> EXCERPT TO READ:
Content starts

Unfortunately, the "museum set" prints are among the worst prints he
made in his life. I saw one set at Harry Lunn's in D.C. and Howard Bond
has seen the Detroit Museum's set, and we're both agreed on its quality.

At the same time, he was working on his _Autobiography_, partially
ghostwritten by Mary Alinder, his nurse/secretary/assistant/friend.
Pretty busy guy for an octagenarian--he was probably working as hard in
the years up to his death as he had worked his entire life.

If an historian were interested in another perspective on this, Kathy
Ewing, who is now President of AIPAD (Association of International
Photography Art Dealers) and a gallery owner in D.C., was a protegé of
Lunn's in and around this period. In fact, her first gallery was his old
gallery, taken over from him when he gave up having a streetside gallery
to go into "private practice" so to speak.

The evidence suggests that one thing Adams wanted to be free to do was
to print new negatives from his archives. As Eric says, he had just
gotten around to this when he died. John Sexton, who was his last
assistant, tells stories of his last days, when he was printing
negatives he had made fifty years earlier.

Sorry if this discussion of history offends anybody who is more
interested in continued discussion of Ted's underpants. I do find this
kind of thing more pertinent to photography. And since we have already
determined that Adams was in fact primarily a Leica photographer, it's
not in any way OT.    ;-)

Content ends

Check these statements against the message about Adams and his prints. For each, reply yes if it agrees with the message or no if it does not, and quote the deciding words exactly.
(a) The writer thinks highly of the "museum set" prints.
(b) Kathy Ewing's first gallery had previously been Lunn's.
(c) John Sexton was the first assistant Adams had.

> INFORMATION SUPPLIED:
Content starts

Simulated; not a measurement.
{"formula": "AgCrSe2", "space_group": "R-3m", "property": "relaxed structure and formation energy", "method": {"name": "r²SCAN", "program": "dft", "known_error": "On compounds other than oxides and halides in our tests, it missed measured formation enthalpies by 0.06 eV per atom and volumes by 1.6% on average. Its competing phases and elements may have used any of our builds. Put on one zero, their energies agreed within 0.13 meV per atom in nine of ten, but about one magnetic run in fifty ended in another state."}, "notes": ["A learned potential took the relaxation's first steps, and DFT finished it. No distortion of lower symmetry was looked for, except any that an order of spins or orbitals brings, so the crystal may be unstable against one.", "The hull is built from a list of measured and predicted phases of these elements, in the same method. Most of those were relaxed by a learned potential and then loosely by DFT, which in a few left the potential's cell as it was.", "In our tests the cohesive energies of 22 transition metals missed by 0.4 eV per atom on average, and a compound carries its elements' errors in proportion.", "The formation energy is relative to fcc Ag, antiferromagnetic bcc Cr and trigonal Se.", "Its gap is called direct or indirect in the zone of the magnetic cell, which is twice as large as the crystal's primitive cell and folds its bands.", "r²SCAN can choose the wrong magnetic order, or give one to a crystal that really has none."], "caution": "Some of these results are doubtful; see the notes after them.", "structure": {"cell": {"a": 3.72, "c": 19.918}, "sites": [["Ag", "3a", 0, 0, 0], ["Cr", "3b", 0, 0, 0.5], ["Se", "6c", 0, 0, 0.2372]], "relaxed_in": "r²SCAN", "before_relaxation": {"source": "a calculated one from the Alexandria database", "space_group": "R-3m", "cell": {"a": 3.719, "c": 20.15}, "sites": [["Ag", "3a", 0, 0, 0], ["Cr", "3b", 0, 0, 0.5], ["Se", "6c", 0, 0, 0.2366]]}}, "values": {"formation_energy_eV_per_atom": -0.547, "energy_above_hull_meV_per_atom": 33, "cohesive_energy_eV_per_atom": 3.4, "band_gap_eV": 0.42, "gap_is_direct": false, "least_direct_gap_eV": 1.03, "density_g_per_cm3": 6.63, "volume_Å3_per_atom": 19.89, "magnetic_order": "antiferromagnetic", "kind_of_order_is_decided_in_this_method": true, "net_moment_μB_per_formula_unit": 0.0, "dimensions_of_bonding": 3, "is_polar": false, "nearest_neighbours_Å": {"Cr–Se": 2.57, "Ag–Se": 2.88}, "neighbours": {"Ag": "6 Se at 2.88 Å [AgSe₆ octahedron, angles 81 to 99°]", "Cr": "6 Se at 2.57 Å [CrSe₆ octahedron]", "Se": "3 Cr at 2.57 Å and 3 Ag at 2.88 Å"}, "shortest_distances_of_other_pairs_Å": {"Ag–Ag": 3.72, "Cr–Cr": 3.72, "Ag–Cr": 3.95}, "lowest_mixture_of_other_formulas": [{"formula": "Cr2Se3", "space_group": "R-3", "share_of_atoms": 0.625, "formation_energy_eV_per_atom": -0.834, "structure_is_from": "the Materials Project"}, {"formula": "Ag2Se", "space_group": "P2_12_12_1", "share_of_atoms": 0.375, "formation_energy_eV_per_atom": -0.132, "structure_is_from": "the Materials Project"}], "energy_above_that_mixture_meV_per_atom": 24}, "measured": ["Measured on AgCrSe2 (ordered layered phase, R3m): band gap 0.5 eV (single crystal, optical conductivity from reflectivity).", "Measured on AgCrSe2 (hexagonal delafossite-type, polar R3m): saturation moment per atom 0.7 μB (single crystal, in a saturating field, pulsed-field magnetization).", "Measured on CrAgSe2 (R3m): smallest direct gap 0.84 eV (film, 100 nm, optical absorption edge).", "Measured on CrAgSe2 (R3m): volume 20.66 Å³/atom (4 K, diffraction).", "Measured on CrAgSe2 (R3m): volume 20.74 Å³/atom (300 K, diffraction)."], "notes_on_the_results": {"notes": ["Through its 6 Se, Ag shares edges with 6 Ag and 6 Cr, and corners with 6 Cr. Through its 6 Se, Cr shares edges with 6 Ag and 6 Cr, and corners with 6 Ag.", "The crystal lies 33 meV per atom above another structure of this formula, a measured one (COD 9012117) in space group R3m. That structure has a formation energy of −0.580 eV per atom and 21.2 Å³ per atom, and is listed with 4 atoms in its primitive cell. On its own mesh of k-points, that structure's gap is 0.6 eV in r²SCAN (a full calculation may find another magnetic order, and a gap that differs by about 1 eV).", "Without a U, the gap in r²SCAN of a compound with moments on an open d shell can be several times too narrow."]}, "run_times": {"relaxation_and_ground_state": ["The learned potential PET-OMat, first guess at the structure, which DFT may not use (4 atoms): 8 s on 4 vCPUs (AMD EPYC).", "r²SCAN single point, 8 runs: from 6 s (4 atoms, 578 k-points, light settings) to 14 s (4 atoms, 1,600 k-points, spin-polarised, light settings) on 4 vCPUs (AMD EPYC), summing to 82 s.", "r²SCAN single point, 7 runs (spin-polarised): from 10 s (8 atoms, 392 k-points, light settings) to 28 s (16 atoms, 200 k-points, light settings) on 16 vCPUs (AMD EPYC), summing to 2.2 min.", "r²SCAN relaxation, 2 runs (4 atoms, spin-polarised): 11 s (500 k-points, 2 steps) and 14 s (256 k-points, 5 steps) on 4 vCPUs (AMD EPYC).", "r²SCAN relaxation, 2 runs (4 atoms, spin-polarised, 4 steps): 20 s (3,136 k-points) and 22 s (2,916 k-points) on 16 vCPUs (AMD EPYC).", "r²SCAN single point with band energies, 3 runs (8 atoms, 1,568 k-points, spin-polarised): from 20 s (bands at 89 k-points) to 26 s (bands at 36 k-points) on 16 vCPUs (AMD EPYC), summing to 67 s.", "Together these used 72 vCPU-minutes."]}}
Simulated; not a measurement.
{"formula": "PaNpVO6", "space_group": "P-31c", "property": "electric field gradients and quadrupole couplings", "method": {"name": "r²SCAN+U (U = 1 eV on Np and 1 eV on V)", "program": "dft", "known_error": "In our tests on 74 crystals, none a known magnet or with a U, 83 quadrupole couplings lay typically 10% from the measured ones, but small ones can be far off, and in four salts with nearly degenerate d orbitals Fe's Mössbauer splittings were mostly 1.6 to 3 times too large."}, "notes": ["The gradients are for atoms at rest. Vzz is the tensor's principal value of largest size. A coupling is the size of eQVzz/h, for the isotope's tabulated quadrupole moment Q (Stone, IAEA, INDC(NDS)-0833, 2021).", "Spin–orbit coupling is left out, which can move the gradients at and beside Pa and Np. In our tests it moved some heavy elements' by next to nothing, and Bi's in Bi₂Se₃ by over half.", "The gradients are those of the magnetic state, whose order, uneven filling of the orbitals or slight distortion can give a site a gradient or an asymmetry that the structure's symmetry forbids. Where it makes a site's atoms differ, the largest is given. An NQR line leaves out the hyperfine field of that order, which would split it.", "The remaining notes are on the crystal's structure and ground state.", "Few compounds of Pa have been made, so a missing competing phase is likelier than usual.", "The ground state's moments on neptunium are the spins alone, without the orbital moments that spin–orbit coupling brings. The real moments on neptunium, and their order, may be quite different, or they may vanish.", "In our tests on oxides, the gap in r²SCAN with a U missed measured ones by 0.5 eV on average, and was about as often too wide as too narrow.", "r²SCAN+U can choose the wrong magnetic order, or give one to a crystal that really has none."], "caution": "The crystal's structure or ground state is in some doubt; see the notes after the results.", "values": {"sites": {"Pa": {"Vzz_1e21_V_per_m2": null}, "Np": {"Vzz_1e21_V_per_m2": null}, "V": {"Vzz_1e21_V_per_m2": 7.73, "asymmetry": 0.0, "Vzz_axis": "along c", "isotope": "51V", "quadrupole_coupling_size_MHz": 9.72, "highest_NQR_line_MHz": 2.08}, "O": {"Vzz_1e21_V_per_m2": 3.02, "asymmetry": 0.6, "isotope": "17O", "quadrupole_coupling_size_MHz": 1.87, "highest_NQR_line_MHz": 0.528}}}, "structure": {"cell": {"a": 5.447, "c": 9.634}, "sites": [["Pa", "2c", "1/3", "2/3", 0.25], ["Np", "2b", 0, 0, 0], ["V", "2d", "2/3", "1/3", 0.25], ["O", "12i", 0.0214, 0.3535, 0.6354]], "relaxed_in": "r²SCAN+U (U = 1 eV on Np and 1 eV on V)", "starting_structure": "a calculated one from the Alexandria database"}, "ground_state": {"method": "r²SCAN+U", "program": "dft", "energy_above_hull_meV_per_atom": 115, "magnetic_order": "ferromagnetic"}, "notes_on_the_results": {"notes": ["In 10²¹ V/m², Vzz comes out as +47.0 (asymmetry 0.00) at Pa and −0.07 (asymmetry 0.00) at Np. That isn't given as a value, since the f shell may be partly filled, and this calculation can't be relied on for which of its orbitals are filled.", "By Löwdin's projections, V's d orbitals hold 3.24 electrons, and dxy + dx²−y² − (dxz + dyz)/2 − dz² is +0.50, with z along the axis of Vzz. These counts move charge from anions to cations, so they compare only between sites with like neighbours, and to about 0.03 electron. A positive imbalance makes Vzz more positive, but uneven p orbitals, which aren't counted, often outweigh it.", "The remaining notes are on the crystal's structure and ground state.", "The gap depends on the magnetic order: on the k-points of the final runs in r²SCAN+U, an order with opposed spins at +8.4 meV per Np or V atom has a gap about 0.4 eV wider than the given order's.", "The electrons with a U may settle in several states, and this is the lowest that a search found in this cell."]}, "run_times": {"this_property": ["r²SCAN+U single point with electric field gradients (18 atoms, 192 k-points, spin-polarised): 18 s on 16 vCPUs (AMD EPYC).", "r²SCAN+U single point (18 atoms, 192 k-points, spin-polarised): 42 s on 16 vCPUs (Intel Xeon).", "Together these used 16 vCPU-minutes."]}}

Content ends

> OUTPUT:
(a) No: "the "museum set" prints are among the worst prints he made in his life"
(b) Yes: "her first gallery was his old gallery, taken over from him"
(c) No: "John Sexton, who was his last assistant"